In this example, the Car class inherits the drive() method from Vehicle. This means Car objects can use both drive() and their own honk() method.

3. Polymorphism:

• What it is: Polymorphism allows one name to have many forms. In OOP, this means you can use the same method or function name to perform different tasks, based on the context.

• Why it’s useful: It makes code flexible and reusable. A method can behave differently based on the input or the object that calls it. There are two main types:

  • Compile-time Polymorphism (Method Overloading): When you have multiple methods with the same name but different parameters.
  • Run-time Polymorphism (Method Overriding): When a child class has a method with the same name as one in the parent class but gives it a new implementation.

Example of Method Overloading (Compile-time Polymorphism):

class Calculator {
    public int add(int a, int b) {
        return a + b;
    }

    public double add(double a, double b) {
        return a + b;
    }
}

Here, the add() method is overloaded: one version takes two integers, and the other takes two doubles.

Example of Method Overriding (Run-time Polymorphism):

class Animal {
    public void sound() {
        System.out.println("Animal makes a sound");
    }
}

class Dog extends Animal {
    @Override
    public void sound() {
        System.out.println("Dog barks");
    }
}

In this case, Dog overrides the sound() method of Animal. Even though the method name is the same, the behavior is different.

4. Abstraction:

• What it is: Abstraction means showing only the essential details and hiding the complexity. You focus on what an object does, not how it does it.
• Why it’s useful: It helps reduce complexity by allowing you to focus on the high-level functioning of your program without worrying about the details.
• Example: You know how to drive a car (you use methods like accelerate() and brake()), but you don’t need to know exactly how the engine works.

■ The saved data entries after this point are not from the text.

{"compound": "(101) surface of α-cristobalite SiO2 with a single-silanol density of 4.9 nm⁻²", "system": "F atom (bonded to Al; accepting 2 H bonds from O) of intact adsorbed AlMe2F, coverage 0.61 per nm²", "method": "r²SCAN+rVV10", "bond length F-Al [Å]": 1.74, "shortest hydrogen-bond length from H to its acceptor (accepted from O) [Å]": 1.68, "height above the adsorbate-free surface's top heavy atom [Å]": 1.0}
{"compound": "non-crystalline Al2O3 carrying 7.2 fluorine atoms per nm² of surface", "system": "F atom (bonded to Al of the surface) of intact adsorbed ClF3, coverage 0.90 per nm²", "method": "r²SCAN+rVV10", "remark": "one small patch, and a learned potential made the glass; the surface is metastable, as it has a lower form; partly dissociated, with a bond stretched by over 18%; a bond of the surface opens", "bond length F-Al (to the surface) [Å]": 1.78, "height above the adsorbate-free surface's top heavy atom [Å]": 0.1}
{"compound": "bare AlN(10-10)", "system": "F atom (bonded to Al of the surface) of reacted CF2 (split into CF (on Al and N) and F (on Al)), coverage 1.08 per nm²", "method": "r²SCAN+rVV10", "remark": "other products may be lower", "bond length F-Al (to the surface) [Å]": 1.66, "height above the adsorbate-free surface's top heavy atom [Å]": 1.7}
{"compound": "bare, unpassivated (110) RuAl", "system": "F atom (bonded to Al and Ru of the surface) of reacted SF4 (split into FS (on Ru), F (on Al) and 2 × F (on Al and Ru)), coverage 1.00 per nm²", "method": "r²SCAN+rVV10", "remark": "other products may be lower", "bond length F-Al (to the surface) [Å]": 1.77, "bond length F-Ru (to the surface) [Å]": 2.32, "height above the adsorbate-free surface's top heavy atom [Å]": 1.4}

Calculated properties

Calculations on Na substituting for Mo in 2H-MoS2 [P63/mmc] (1 in 18) with B3LYP yield a net spin moment of the cell of 1 μB and a largest spin moment on one atom of 0.161 μB.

DFT results

GGA-PBE run on tetragonal Sr₂TiVO₆ (P4/mmm, No. 123), (100) biaxial strain, ε = +1.6% finished: average DOS within approximately ±0.2 eV of the Fermi level = 0.252 states/eV per atom, spin polarization ratio near the Fermi energy = 78.58 %, highest spin magnetic moment among all atomic sites = 0.836 μ_B, strain energy per atom = 6.257 meV/atom, ⟨σ∥⟩ (tension positive) = 5.333 GPa
GGA-PBEsol run on marcasite-type CrSb₂ (remark: not the ground state) finished: average DOS within approximately ±0.2 eV of the Fermi level = 0.551 states/eV per atom, spin polarization ratio near the Fermi energy = -93.36 %, highest spin magnetic moment among all atomic sites = 2.007 μ_B [measured: ordered moment 1.94 μB (marcasite, for Cr, neutron diffraction)]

Computed values

formula & space group & system & measured & functional & remark & result \\
\hline
hexagonal caesium magnesium chloride & - & -0.75% uniaxial strain along [0001] & - & DFT-LDA & - & electron effective mass 0.34 m₀ \\
Zn3As2S2Cl8 & C2/m, no. 12 & at 4 GPa & - & DFT (PBEsol) & - & crystal density 3.847 g/cm³; mean NN distance 2.331 Å; shortest bond length from Cl to its first coordination sphere 2.292 Å; maximum distance from Cl to its first-shell neighbors 2.815 Å; change in cell volume -25.88 % \\
Hf5C4N & R-3m & +3.6% biaxial strain in the (0001) plane & - & DFT (r2SCAN) & - & out-of-plane strain ε⊥ for the (0001) orientation -1.690 % \\
Y4AsO4Cl & C2/m, no. 12 & - & - & SevenNet-l3i5 (machine-learned potential) & - & Hill-averaged shear modulus GH 29.04 GPa; VRH Young's modulus 76.82 GPa \\
cupric selenide & P4/nmm, no. 129 & -0.75% uniaxial strain along [100] & - & PBE+D3(BJ) & - & density of electronic states g(E) within roughly 0.2 eV on either side of the Fermi level 0.677 states/eV per atom; mean carrier speed at the Fermi energy 4.762 10⁵ m/s; ΔE vs. the undeformed cell 0.257 meV atom⁻¹; σ_uniaxial (tensile > 0) -0.472 GPa \\
B4PAs2Sb & Pmm2 & - & - & DFT (PBE) & - & bulk modulus K 127 GPa \\
LiInSe2 & Pna21 & -3% biaxial strain in the (010) plane & - & PBEsol+D3 & - & harmonic average of the effective mass of holes over crystal directions 0.434 m₀ \\
Na2SrSnO4 & P-6m2, no. 187 & +0.8% uniaxial strain along [0001] & - & GW (G₀W₀@PBE) & - & calculated direct band gap 2.668 eV \\
CoNi4Si10 & I4/m, no. 87 & -1% biaxial strain in the (001) plane & - & DFT (PBEsol) & - & atomic volume 12.7 Å³ per atom \\
SnSi6C7 & R3m, no. 160 & +3% uniaxial strain along [11-20], other dimensions held & - & GFN1-xTB (tight binding) & - & electron effective mass 0.67 m₀ \\
rutile SnO2 & P42/mnm & - & density 6.99 g/cm³ (cassiterite, pure material), a = 4.737, c = 3.185 Å (tetragonal) & DFT (r2SCAN) & - & crystal density 6.869 g/cm³; mean NN distance 2.062 Å; lattice parameter along the a axis 4.766 Å; unit-cell parameter c 3.208 Å; Sn-site bond length averaged over the 6 nearest neighbours 2.067 Å \\
Mg2Cu & Fddd, no. 70 & +2% uniaxial strain along [010], other dimensions held & - & DFT (PBEsol) & - & density of electronic states g(E) within roughly 0.4 eV on either side of the Fermi level 0.347 states/eV per atom; ΔE vs. the undeformed cell 2.180 meV atom⁻¹; σ_uniaxial (tensile > 0) 2.045 GPa \\
MnNiCo2 & P4mm, no. 99 & - & - & PET-OMat-S (machine-learned potential) & without LO-TO splitting & ω_max(Γ) 265 cm^-1 \\
ordered Cd0.75Zn0.25Se & P3m1, no. 156 & - & - & rev-vdW-DF2 & without LO-TO splitting & ω_max(Γ) 205 cm^-1 \\
BaYbPBr & R3m, no. 160 & - & - & DFT (PBE) & - & atomic volume 32.1 Å³ per atom \\
ω-hafnium metal & - & - & - & DFT-LDA & - & density of electronic states g(E) within roughly 0.2 eV on either side of the Fermi level 0.835 states/eV per atom; mean carrier speed at the Fermi energy 3.582 10⁵ m/s \\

compound & space group & system & expt. & method & remark & result \\
\hline
In8Te2Se5S & - & sheet, +3% uniaxial strain in its plane, at right angles to a shortest lattice vector, other dimensions held & - & MACE-MPA-0 (machine-learned potential) & - & E(ε) − E(0) 4.855 meV per atom; 2D uniaxial stress σ (positive in tension) 1.363 N/m \\
Lu4AsPSe3 & P-6m2 & - & - & PBEsol & - & computed electronic band gap 0.00 eV \\
trigonal ZrTiVN$_{3}$ & P3m1, #156 & - & - & PBEsol & - & lattice constant a 3.037 Å; unit-cell edge length c 7.377 Å; density ρ 6.538 g/cm3; mean nearest-neighbor separation 2.117 Å; shortest Ti nearest-neighbour distance 2.100 Å; distance from Ti to its farthest first-shell neighbor 2.129 Å \\
rhombohedral ordered Sn$_{0.25}$Ge$_{0.75}$ & R3m, #160 & -2% axial strain in the [0001] direction & - & PBE & - & density of states N(E) averaged over approximately E$_{F}$ ± 0.2 eV 0.080 states/eV per atom; E(ε) − E(0) 3.441 meV per atom; uniaxial stress (+ tensile, − compressive) -2.011 GPa \\
trigonal Pd$_{5}$CuSn$_{6}$ & P-3m1, #164 & lattice fixed to that of Au$_{5}$CuSn$_{6}$ & - & MS2 & - & density of states N(E) averaged over approximately E$_{F}$ ± 0.4 eV 0.464 states/eV per atom \\
tetragonal Pb$_{4}$SnS$_{3}$Te$_{2}$ & I4mm, #107 & - & - & r²SCAN & - & lattice constant a 4.376 Å; unit-cell edge length c 31.01 Å; density ρ 7.264 g/cm3; mean nearest-neighbor separation 2.937 Å \\
monoclinic TiPtNi$_{2}$Si$_{4}$ & Pm, #6 & +1.6% (001) biaxial strain & - & PBE & - & lattice constant a 5.514 Å; lattice constant b 3.793 Å; unit-cell edge length c 5.639 Å; density ρ 6.916 g/cm3; mean nearest-neighbor separation 2.372 Å; shortest Ni nearest-neighbour distance 2.294 Å \\
orthorhombic PbSnSTe & Pmm2, #25 & +1.5% (001) biaxial strain & - & r²SCAN & - & distance from Pb to its farthest first-shell neighbor 3.206 Å; strain perpendicular to the (001) plane -1.242 % \\
Rh2P & Fm-3m & - & a = 5.502 Å (anti-fluorite, 298 K), density 9.13 g/cm³ (cubic) & PBE & - & lattice constant a 5.543 Å; density ρ 9.235 g/cm3; mean nearest-neighbor separation 2.400 Å \\
rhombohedral ordered Hf$_{0.5}$Zr$_{0.5}$O$_{2}$ & R-3m, #166 & - & - & PBEsol & - & lattice constant a 3.566 Å; unit-cell edge length c 34.95 Å; density ρ 8.638 g/cm3; mean nearest-neighbor separation 2.175 Å \\
trigonal Cd$_{4}$Zn$_{2}$S$_{3}$Se$_{3}$ & P3m1, #156 & +1.5% (0001) biaxial strain & - & Stillinger-Weber (force field) & - & average volume per atom 25.0 Å3/atom \\
monoclinic Hf$_{2}$TiVO$_{8}$ & Cm, #8 & -2.25% axial strain in the [001] direction & - & mBJ & - & maximum atom-resolved spin moment 0.922 μB \\
zinc-blende AlP & F-43m, #216 & under biaxial strain of +1.6% in the (111) plane, other dimensions fixed & unstrained AlP (F-43m): smallest direct gap 3.6 eV (298 K) & GW (G0W0@PBE) & - & computed direct band gap 3.576 eV \\
tetragonal rutile SnO$_{2}$ & - & [001]–[100] shear strain: +2.4% & unstrained SnO2 (P42/mnm): band gap 3.6 eV (300 K, optical) & GW (G0W0@PBE) & - & computed electronic band gap 2.27 eV \\
trigonal Ti$_{4}$In$_{2}$CO & P-3m1, #164 & - & - & r²SCAN & doubtful: it includes the strain energy of another functional's geometry & formation energy from the elements -1.13 eV atom⁻¹ \\
trigonal GaNbTe$_{2}$ & P-3m1, #164 & - & - & PBE & - & density ρ 6.885 g/cm3; mean nearest-neighbor separation 2.918 Å; lattice constant a 3.716 Å; unit-cell edge length c 8.427 Å; mean distance d$_{avg}$ of the 6 nearest atoms from the Ga site 3.204 Å \\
crystal & space group & theory & electrons' onset of fast impact ionisation by G0W0 [eV] & holes' onset of fast impact ionisation by G0W0 [eV] & lifetime of electrons 15 eV above the conduction bottom by G0W0 [fs] & computed band gap by G0W0, as the ionisation rates use it [eV] \\
\hline
Na₃Li₃BeS₄ & No. 186 & G0W0 from r2SCAN & 9 & 11.1 & 0.72 & 5.52 \\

In Java, abstraction is usually implemented using:

• Abstract classes: Classes that can have both defined methods (with code) and undefined methods (without code).
• Interfaces: They contain only method signatures, and any class that implements the interface must provide its own implementation for those methods.
• Example of Abstraction with an Interface:

interface Animal {
    void sound(); // method signature without implementation
}

class Dog implements Animal {
    public void sound() {
        System.out.println("Dog barks");
    }
}

Here, Animal is an interface that defines what a sound method should look like. The Dog class implements this interface and provides its own behavior.

Quick Recap:

1. Encapsulation: Hides data and gives controlled access.
2. Inheritance: Allows a class to use the properties and methods of another class.
3. Polymorphism: One name, many forms (method overloading and overriding).
4. Abstraction: Hides unnecessary details and shows only the essential parts.